- **EXERCISE PASSAGE**
# Buffers and dataflow

This page describes the dataflow in Perfetto when recording traces. It describes
all the buffering stages, explains how to size the buffers and how to debug
data losses.

## Concepts

Tracing in Perfetto is an asynchronous multiple-writer single-reader pipeline.
In many senses, its architecture is very similar to modern GPUs' command
buffers.

The design principles of the tracing dataflow are:

* The tracing fastpath is based on direct writes into a shared memory buffer.
* Highly optimized for low-overhead writing. NOT optimized for low-latency
  reading.
* Trace data is eventually committed in the central trace buffer by the end
  of the trace or when explicit flush requests are issued via the IPC channel.
* Producers are untrusted and should not be able to see each-other's trace data,
  as that would leak sensitive information.

In the general case, there are two types buffers involved in a trace. When
pulling data from the Linux kernel's ftrace infrastructure, there is a third
stage of buffering (one per-CPU) involved:

![Buffers](/docs/images/buffers.png)

- **PROBLEM TO WORK ON**
According to the page on buffers and dataflow in Perfetto, what is the tracing fastpath based on?

- **DATA LISTING**
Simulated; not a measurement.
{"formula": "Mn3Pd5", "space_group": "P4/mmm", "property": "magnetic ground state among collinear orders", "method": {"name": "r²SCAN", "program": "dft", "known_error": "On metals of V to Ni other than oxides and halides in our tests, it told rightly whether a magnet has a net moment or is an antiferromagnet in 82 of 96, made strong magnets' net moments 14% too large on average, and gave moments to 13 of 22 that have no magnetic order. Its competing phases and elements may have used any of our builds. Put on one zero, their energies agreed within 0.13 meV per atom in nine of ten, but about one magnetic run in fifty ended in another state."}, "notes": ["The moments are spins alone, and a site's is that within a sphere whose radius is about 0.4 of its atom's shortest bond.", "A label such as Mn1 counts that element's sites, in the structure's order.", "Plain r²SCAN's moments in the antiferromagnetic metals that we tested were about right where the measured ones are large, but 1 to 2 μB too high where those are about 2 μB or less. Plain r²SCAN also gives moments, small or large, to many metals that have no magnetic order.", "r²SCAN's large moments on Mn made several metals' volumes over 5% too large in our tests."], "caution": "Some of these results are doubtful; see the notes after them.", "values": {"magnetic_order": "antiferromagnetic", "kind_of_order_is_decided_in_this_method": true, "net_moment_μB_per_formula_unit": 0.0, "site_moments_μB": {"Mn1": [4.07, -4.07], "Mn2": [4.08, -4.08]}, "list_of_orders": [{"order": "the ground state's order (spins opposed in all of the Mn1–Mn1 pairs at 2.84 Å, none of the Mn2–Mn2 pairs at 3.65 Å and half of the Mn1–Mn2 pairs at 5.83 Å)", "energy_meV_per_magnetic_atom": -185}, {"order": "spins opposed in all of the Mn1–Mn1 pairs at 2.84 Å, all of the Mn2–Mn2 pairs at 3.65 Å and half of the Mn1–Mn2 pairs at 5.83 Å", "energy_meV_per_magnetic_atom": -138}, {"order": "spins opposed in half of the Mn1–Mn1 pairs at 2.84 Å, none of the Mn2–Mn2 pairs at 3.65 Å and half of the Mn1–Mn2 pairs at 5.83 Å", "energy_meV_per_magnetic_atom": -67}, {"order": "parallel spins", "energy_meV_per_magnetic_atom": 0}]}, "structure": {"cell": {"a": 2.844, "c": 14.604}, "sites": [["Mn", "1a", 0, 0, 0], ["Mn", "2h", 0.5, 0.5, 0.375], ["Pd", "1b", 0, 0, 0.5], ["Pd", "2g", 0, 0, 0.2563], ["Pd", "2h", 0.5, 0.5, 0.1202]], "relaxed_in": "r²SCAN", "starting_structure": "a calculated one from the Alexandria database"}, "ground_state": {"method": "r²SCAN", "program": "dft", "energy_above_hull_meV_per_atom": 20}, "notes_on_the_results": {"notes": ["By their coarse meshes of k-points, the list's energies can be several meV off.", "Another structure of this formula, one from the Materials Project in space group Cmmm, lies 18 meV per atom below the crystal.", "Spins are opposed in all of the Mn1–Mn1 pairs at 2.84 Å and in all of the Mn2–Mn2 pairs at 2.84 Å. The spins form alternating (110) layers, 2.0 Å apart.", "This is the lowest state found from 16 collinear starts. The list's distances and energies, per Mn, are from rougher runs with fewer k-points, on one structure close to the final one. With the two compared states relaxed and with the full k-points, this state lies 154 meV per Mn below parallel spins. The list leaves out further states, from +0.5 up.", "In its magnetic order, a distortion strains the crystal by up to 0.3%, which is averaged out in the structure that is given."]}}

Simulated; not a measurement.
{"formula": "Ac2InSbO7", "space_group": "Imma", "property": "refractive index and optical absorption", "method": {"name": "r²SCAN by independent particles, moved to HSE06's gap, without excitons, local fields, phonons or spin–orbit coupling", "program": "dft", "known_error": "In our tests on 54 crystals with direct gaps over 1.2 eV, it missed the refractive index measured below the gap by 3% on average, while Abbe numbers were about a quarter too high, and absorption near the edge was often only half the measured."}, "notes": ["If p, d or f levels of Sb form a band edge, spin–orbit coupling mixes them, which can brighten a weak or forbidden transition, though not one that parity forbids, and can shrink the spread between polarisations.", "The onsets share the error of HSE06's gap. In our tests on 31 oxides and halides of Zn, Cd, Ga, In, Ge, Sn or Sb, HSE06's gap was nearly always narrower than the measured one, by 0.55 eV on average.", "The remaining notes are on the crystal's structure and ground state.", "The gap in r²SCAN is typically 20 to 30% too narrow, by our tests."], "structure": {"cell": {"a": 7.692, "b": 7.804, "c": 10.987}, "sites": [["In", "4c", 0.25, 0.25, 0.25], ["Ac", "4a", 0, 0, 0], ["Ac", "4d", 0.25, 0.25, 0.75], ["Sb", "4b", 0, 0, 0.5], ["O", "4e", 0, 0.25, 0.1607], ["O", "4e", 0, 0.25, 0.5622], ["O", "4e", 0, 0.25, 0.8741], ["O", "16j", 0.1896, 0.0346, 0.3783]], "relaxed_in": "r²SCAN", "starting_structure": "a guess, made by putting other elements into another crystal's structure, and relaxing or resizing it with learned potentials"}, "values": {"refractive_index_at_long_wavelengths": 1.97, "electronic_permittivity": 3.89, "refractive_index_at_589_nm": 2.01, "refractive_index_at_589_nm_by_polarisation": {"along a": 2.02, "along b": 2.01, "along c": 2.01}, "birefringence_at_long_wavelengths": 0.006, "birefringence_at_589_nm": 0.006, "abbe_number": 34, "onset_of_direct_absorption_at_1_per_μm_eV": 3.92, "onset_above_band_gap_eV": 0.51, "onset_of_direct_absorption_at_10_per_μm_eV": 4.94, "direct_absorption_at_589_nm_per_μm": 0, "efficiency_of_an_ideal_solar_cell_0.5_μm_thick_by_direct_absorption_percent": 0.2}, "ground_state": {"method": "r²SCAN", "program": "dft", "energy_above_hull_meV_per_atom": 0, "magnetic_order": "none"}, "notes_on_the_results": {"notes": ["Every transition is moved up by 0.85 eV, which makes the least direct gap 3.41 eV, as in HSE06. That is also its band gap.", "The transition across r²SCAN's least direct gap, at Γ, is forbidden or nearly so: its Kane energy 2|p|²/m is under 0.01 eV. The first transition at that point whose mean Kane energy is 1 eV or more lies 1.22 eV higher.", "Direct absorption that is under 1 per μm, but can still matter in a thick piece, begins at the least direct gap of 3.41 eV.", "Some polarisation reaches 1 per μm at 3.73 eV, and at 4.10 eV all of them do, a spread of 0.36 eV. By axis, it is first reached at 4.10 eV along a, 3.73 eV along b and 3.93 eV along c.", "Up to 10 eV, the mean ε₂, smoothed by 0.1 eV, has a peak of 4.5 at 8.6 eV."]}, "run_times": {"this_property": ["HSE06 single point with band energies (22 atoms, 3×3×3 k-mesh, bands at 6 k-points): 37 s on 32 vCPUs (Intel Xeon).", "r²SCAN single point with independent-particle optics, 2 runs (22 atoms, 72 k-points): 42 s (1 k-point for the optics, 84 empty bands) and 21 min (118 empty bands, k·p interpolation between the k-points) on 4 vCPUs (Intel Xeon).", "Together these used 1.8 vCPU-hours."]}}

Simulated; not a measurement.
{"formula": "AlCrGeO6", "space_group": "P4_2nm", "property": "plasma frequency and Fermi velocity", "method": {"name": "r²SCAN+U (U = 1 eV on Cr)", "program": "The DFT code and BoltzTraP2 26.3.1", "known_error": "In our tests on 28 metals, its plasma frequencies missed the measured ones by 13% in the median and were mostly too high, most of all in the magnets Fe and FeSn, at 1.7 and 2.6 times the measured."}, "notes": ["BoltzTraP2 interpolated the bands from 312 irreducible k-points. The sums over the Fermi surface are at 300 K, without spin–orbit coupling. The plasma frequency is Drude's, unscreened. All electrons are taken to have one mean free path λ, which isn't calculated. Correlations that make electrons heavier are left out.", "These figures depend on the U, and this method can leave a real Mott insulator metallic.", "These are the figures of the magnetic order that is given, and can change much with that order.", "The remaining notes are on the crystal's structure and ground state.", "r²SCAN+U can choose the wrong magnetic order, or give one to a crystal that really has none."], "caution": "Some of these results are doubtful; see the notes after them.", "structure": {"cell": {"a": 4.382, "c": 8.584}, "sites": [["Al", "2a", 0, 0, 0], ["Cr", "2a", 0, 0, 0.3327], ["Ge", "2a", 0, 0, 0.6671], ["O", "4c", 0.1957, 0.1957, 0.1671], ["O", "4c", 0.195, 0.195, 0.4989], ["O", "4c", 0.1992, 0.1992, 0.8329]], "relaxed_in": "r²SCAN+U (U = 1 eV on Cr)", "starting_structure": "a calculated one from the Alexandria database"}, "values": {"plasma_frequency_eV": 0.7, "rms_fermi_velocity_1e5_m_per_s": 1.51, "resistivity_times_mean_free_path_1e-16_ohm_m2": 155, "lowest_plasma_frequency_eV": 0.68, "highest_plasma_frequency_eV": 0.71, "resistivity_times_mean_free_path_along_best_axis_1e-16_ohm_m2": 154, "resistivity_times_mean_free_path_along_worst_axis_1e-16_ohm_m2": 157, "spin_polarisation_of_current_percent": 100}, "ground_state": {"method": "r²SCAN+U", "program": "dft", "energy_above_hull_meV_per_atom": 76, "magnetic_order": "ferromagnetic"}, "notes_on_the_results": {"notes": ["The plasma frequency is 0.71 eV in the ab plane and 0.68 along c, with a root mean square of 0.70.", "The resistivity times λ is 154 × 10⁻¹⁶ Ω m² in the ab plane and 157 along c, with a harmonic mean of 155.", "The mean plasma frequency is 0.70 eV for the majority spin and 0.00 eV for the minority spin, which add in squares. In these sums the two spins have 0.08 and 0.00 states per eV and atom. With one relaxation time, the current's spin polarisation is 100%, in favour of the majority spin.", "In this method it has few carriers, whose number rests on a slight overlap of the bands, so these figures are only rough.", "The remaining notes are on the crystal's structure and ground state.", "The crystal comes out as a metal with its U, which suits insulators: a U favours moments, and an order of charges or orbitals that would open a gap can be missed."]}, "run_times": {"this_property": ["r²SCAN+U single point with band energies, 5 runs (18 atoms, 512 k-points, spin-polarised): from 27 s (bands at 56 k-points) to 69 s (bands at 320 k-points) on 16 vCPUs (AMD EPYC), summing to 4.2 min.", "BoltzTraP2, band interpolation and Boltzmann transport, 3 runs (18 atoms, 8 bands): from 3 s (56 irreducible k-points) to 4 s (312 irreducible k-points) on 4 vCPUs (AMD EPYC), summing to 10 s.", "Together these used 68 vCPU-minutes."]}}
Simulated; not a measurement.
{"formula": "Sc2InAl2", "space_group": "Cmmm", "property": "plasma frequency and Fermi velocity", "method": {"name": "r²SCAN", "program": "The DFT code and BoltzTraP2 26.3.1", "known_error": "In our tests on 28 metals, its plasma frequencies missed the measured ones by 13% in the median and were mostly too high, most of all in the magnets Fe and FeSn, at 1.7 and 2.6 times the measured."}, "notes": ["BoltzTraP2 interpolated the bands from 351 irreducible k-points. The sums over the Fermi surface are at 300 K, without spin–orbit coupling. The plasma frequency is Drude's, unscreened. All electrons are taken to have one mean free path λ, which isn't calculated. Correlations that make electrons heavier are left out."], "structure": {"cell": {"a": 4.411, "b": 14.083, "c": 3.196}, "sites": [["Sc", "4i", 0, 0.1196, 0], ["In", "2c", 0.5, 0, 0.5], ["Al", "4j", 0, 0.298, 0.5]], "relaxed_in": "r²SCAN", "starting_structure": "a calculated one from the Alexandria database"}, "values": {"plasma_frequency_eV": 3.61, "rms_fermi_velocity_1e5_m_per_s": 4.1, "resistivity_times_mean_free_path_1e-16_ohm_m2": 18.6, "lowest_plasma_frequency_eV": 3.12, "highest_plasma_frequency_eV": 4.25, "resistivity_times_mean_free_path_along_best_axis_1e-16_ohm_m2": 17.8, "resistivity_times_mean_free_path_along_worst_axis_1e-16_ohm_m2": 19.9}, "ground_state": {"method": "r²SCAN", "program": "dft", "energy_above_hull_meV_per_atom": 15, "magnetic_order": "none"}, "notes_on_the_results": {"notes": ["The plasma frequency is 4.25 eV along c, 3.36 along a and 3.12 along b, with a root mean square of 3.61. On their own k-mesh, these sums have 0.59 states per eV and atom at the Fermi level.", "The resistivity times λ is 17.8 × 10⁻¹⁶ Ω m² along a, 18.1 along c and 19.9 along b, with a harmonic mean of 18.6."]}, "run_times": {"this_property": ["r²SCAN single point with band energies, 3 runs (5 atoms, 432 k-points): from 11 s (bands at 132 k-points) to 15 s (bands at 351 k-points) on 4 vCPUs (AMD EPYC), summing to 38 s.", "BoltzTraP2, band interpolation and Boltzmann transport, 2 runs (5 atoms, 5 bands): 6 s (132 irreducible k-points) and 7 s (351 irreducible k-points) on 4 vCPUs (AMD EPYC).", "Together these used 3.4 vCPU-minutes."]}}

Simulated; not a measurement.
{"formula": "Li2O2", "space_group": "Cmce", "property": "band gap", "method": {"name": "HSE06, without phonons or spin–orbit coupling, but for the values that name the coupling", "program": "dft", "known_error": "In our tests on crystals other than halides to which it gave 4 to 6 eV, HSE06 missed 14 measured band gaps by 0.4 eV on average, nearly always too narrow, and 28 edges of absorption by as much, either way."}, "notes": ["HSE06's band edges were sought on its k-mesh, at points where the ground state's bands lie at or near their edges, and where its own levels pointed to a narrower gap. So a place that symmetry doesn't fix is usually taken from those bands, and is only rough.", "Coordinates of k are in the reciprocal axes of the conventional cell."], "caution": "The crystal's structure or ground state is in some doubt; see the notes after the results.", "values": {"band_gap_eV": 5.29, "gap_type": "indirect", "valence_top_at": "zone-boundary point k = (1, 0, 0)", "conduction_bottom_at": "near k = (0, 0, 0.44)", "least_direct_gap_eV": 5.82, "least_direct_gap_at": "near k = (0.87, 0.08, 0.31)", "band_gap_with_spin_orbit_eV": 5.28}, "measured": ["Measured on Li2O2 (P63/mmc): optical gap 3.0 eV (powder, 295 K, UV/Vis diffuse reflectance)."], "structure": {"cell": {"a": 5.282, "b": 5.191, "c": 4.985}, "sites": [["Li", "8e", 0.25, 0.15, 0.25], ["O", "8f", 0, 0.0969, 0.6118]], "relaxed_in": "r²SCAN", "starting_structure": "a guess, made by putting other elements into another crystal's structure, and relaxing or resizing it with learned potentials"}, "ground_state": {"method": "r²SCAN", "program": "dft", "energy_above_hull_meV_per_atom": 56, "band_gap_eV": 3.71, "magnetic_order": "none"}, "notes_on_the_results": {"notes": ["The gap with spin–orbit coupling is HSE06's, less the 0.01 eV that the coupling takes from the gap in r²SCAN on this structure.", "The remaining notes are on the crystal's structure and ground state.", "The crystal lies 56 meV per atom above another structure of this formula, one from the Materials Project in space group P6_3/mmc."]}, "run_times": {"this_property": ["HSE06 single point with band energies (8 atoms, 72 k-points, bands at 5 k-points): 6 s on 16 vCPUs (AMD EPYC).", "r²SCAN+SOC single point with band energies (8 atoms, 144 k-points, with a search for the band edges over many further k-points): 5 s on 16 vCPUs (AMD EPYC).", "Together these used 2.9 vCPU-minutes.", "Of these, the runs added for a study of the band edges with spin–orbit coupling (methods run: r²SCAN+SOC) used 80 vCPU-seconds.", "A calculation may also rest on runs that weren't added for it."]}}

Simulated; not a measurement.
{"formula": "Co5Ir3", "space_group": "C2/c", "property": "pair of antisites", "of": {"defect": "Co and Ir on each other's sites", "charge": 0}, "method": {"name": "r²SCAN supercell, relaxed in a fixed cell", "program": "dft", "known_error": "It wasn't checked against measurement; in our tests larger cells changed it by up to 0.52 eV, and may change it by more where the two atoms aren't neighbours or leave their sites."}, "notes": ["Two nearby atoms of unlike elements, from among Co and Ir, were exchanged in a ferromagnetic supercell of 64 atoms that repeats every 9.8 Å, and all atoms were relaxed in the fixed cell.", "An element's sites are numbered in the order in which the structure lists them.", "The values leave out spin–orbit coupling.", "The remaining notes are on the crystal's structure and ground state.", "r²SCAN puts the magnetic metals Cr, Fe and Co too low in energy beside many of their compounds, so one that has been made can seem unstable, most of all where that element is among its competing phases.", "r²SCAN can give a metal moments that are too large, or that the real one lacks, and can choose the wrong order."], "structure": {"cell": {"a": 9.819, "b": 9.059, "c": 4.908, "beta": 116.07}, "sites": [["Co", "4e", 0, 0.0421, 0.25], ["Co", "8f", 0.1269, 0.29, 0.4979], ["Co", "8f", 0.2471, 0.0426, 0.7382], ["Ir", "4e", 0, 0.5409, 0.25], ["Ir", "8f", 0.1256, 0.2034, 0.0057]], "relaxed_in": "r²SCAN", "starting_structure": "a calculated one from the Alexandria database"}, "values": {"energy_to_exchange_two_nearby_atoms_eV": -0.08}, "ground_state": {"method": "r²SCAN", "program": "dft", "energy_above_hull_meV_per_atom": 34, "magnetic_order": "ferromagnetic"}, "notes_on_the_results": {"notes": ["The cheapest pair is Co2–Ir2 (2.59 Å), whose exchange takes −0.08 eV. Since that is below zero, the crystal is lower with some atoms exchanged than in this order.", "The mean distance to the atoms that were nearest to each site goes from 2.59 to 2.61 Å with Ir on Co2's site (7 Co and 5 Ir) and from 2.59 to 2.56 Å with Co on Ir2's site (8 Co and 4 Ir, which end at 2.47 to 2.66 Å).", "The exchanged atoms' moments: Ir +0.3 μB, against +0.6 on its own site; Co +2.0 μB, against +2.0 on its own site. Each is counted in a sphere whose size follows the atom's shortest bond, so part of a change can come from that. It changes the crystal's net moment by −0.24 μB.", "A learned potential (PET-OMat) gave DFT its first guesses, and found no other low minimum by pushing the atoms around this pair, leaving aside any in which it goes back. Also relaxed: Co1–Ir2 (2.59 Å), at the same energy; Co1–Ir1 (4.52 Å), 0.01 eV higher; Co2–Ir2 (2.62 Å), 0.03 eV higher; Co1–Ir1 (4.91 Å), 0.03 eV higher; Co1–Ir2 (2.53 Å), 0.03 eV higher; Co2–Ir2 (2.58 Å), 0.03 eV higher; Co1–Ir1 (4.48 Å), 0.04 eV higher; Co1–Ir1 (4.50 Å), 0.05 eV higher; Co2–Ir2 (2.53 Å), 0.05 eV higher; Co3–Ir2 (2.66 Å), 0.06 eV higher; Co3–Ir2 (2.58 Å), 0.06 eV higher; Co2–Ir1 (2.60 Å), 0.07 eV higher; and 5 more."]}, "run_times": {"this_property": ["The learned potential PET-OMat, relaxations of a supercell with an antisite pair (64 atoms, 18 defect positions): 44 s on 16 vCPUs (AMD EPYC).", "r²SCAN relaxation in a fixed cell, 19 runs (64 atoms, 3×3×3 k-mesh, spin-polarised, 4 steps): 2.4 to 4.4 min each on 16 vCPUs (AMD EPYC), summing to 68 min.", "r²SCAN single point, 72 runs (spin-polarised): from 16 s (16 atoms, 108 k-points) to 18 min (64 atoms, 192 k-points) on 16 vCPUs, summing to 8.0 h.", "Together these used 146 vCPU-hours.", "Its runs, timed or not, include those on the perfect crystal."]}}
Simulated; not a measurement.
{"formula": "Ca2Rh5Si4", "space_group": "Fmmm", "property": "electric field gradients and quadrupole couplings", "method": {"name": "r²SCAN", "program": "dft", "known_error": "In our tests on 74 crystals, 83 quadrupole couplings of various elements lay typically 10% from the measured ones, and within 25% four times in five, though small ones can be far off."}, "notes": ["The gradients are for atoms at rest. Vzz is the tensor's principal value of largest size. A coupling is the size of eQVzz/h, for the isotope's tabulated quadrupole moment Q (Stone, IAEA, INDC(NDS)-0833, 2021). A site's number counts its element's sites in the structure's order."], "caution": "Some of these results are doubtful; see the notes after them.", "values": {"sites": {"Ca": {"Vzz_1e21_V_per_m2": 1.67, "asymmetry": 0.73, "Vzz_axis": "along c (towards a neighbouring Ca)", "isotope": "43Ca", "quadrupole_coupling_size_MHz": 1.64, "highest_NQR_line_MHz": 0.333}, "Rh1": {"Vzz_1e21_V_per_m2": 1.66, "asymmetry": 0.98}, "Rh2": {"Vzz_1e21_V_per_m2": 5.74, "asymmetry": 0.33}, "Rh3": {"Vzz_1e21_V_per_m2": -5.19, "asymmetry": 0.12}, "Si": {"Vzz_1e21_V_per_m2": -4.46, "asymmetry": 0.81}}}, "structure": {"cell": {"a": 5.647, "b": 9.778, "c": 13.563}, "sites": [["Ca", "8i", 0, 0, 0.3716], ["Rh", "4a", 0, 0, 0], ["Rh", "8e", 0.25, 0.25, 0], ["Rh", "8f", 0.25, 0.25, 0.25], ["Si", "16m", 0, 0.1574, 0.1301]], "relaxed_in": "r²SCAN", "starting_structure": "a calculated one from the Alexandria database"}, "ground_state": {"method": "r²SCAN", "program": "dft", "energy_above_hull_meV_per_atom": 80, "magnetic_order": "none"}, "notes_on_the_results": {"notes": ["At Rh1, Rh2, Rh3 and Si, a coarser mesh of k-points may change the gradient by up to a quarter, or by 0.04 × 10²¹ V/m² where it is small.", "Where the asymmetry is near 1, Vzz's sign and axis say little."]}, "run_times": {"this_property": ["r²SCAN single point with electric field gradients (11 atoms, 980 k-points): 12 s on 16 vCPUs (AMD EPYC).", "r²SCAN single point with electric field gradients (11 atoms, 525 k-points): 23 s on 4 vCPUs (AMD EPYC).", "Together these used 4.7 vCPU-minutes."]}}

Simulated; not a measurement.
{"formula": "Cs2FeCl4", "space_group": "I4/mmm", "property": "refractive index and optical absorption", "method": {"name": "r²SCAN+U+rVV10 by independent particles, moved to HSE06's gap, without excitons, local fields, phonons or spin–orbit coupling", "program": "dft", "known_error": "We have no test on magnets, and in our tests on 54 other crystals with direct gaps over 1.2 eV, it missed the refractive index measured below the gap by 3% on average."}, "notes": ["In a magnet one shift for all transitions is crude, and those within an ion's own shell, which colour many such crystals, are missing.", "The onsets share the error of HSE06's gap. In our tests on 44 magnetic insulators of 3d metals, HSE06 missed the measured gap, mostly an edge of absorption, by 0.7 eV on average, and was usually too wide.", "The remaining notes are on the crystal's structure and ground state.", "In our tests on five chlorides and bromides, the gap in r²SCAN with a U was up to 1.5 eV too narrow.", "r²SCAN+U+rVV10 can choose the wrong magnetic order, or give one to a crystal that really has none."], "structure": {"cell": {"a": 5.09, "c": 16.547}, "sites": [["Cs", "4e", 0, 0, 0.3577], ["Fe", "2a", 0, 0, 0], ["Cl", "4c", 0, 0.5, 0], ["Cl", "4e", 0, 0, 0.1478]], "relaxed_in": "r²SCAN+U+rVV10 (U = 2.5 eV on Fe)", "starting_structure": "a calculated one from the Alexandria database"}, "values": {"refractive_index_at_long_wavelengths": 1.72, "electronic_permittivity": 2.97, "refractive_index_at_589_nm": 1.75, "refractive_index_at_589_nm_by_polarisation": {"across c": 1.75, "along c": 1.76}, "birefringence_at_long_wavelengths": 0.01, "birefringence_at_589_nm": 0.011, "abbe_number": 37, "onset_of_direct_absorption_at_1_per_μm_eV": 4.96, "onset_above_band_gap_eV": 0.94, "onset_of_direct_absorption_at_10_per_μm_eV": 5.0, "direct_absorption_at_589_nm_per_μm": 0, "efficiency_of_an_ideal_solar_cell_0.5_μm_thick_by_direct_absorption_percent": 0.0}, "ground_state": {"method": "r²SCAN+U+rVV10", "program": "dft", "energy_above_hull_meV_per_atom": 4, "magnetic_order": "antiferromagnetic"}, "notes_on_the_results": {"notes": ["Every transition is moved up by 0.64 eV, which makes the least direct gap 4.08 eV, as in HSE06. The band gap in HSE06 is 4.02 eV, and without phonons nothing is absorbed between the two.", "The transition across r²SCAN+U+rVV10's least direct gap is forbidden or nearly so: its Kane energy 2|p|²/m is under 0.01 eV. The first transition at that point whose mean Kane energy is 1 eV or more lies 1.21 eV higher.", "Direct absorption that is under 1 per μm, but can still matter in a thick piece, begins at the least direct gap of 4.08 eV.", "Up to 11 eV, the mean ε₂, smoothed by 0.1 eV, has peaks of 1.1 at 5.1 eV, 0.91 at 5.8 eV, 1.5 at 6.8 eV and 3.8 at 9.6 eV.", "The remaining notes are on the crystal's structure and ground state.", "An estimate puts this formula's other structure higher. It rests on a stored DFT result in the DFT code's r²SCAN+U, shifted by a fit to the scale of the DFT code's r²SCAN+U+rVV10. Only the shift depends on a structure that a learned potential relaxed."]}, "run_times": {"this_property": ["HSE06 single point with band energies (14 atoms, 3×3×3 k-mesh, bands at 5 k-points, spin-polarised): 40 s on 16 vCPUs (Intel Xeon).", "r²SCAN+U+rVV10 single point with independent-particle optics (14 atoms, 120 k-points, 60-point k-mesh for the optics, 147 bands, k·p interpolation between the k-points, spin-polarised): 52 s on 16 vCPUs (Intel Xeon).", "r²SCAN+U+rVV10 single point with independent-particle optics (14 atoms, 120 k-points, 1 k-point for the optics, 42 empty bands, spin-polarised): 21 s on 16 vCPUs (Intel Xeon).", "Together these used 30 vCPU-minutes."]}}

- **RESPONSE**
Direct writes into a shared memory buffer.